16 Kan. 346 | Kan. | 1876

The opinion of the court was delivered by

Valentine, J.:

The facts presented by the record are as follows: The petition is for the foreclosure of mortgage given by the defendants to one Dean S. Kelley to secure a promissory note for $600 payable five years after date, and also ten semi-annual interest-notes for $36 each. The notes and mortgage were executed July 14th 1873. The mortgage is in the ordinary form except that it contains a covenant as follows:

“And the said grantors hereby covenant and agree that they will pay all taxes and assessments of every nature that may be levied or assessed on said premises at'the time the same shall become due and payable by the laws of this state; that they will insure or cause to be insured the building on said premises in a responsible insurance company, to be named by the grantee, in the sum of three hundred dollars, and assign the policy or cause the same to be made payable in case of loss to the grantee, his heirs or assigns, as his interests may appear, and continue such insurance until said indebtedness shall be paid in full. But in case of the nonpayment of said sum of money, either principal or interest or any part thereof, at the time or times above limited for the payment thereof, or in case of the nonpayment of any taxes that may be levied or assessed upon said premises, at the time the same shall become due and payable as aforesaid, or in ease of the failure of the grantee to insure and keep said property insured and the policy assigned or made payable to the grantee in manner aforesaid, then, and at the time of such nonpayment, or failure, or either of them, the whole sum hereby secured shall, if the grantee so elect, become due and payable, anything in said note to the contrary notwithstanding, and this deed shall then be and at that time become absolute, and notice of such election may be given to the grantor at any time thereafter. * * * And it is further covenanted and agreed, that in case of fail*354ure of the grantor to pay taxes or cause said property to be insured as above provided, the grantee, his heirs or assigns, may, if he elect so to do, pay said taxes, or cause said property to be insured as aforesaid, and the amount of money so paid for taxes or insurance shall become an indebtedness against said grantor and draw interest at the rate of twelve per cent, per annum from the time of such payment.”
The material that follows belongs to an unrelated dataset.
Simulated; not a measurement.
{"formula": "C11H9N5O", "space_group": "P2_1", "property": "spin–orbit splittings at the band edges", "method": {"name": "r²SCAN with spin–orbit coupling", "program": "dft", "known_error": "In our tests on 11 semiconductors with no atom heavier than tellurium, r²SCAN's split-off energies were typically 5% under the measured ones (in Carrier and Wei, arXiv:cond-mat/0403409), while its gaps are usually too narrow, and its spin splittings have had only one test against measurement (Sakano et al., arXiv:1205.3005)."}, "notes": ["The bands, and so the gap, were made self-consistent with spin–orbit coupling, with no atom moved.", "Coordinates of k are in the reciprocal axes of the conventional cell.", "The remaining notes are on the crystal's structure and ground state.", "In a crystal of molecules, the gap in r²SCAN+rVV10 was typically 35 to 45% narrower than by G₀W₀ in our tests."], "structure": {"cell": {"a": 4.536, "b": 18.924, "c": 5.8, "beta": 101.52}, "sites": [["C", "2a", 0.0479, 0, 0.343], ["C", "2a", 0.0551, 0.9612, 0.5483], ["C", "2a", 0.1395, 0.2018, 0.7764], ["C", "2a", 0.1161, 0.7317, 0.3657], ["C", "2a", 0.1389, 0.4044, 0.4552], ["C", "2a", 0.1188, 0.6575, 0.6606], ["C", "2a", 0.1892, 0.2431, 0.9833], ["C", "2a", 0.1556, 0.4798, 0.8587], ["C", "2a", 0.2467, 0.0637, 0.3445], ["C", "2a", 0.275, 0.1415, 0.6935], ["C", "2a", 0.3416, 0.4223, 0.8457], ["H", "2a", 0.133, 0.3723, 0.2988], ["H", "2a", 0.2113, 0.9755, 0.7086], ["H", "2a", 0.174, 0.509, 1.022], ["H", "2a", 0.2079, 0.6372, 0.8363], ["H", "2a", 0.2616, 0.0795, 0.1661], ["H", "2a", 0.3661, 0.2391, 0.1387], ["H", "2a", 0.3839, 0.82, 0.299], ["H", "2a", 0.4719, 0.053, 0.445], ["H", "2a", 0.5026, 0.4044, 0.9993], ["O", "2a", 0.4883, 0.1061, 0.7985], ["N", "2a", 0.0183, 0.7933, 0.0323], ["N", "2a", 0.1305, 0.1236, 0.4606], ["N", "2a", 0.203, 0.7856, 0.2452], ["N", "2a", 0.2527, 0.7104, 0.5833], ["N", "2a", 0.3359, 0.3854, 0.649]], "relaxed_in": "r²SCAN+rVV10", "starting_structure": "a measured one from the Crystallography Open Database"}, "values": {"r²SCAN_gap_without_the_coupling_eV": 3.14, "r²SCAN_gap_with_the_coupling_eV": 3.14, "valence_top_at": "zone-boundary point k = (0.5, 0, 0)", "conduction_bottom_at": "zone-boundary point k = (0, 0, 0.5)", "valence_spin_splitting_meV": 0, "valence_spin_splitting_coefficient_α_eV_Å": "under 0.05", "conduction_spin_splitting_meV": 0, "conduction_spin_splitting_coefficient_α_eV_Å": "under 0.05"}, "ground_state": {"method": "r²SCAN+rVV10", "program": "dft", "energy_above_hull_meV_per_atom": 221, "magnetic_order": "none"}, "notes_on_the_results": {"notes": ["Without the coupling, neither edge is a threefold level that lies clear of the other bands, so no split-off energy is given.", "Spins at the valence edge: the band's two branches lie within 1 meV of each other. Near the zone-boundary point k = (0.5, 0, 0) they have no splitting that is linear in k, or one with a coefficient under 0.05 eV Å.", "Spins at the conduction edge: the band's two branches lie within 1 meV of each other. Near the zone-boundary point k = (0, 0, 0.5) they have no splitting that is linear in k, or one with a coefficient under 0.05 eV Å."]}, "run_times": {"this_property": ["r²SCAN single point, 2 runs (52 atoms): 10 s (20 k-points) and 21 s (96 k-points) on 16 vCPUs (AMD EPYC).", "r²SCAN single point with band energies, 3 runs (52 atoms, 20 k-points): from 10 s (bands at 10 k-points) to 23 s (bands at 61 k-points) on 16 vCPUs (AMD EPYC), summing to 50 s.", "r²SCAN+SOC single point with band energies (52 atoms, 20 k-points, with a search for the band edges over many further k-points): 84 s on 16 vCPUs (AMD EPYC).", "Together these used 44 vCPU-minutes."]}}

Kelley transferred said notes and mortgage to one H. M. Holden August 8th 1873, and said Holden transferred the same to the plaintiff afterward and before maturity of said notes or either of them. Defendants did not pay the first interest-note which fell due on January 14th 1874; did not pay taxes for 1873, due November 1st 1873; did not insure property; and did not pay certain back taxes which were due on a portion of said property at the time the mortgage was given; and by reason thereof, and after the maturity of the first interest-note, viz., on February 13th 1874, plaintiff elected to have the whole debt become due, and on that day gave notice thereof to defendants. The answer admits these facts, and sets up that Kelley acted as the agent of H. M. Holden and the plaintiff in making the loan to defendants, and claims a failure of consideration. The testimony shows (and there is no dispute on the point,) that Kelley paid a judgment of foreclosure against Clark upon the premises herein, amounting to $314.36; also, taxes on same land, $114.17; also, for abstract, $5, and for patent, etc., $2.50 — making a total of $436.03, which is alTthe consideration Clark ever received for the notes; that $150 commission was reserved by Kelley, and that he still has about $14 in his hands belonging to Clark. Defendant admits in open court that there is no evidence that Kelley acted as agent for plaintiff, or H. M. Holden, and hence the only question for this court is, whether the plaintiff obtained the notes and mortgage before or after maturity, and consequently, whether the notes are subject to or freed from equities between Clark and Kelley.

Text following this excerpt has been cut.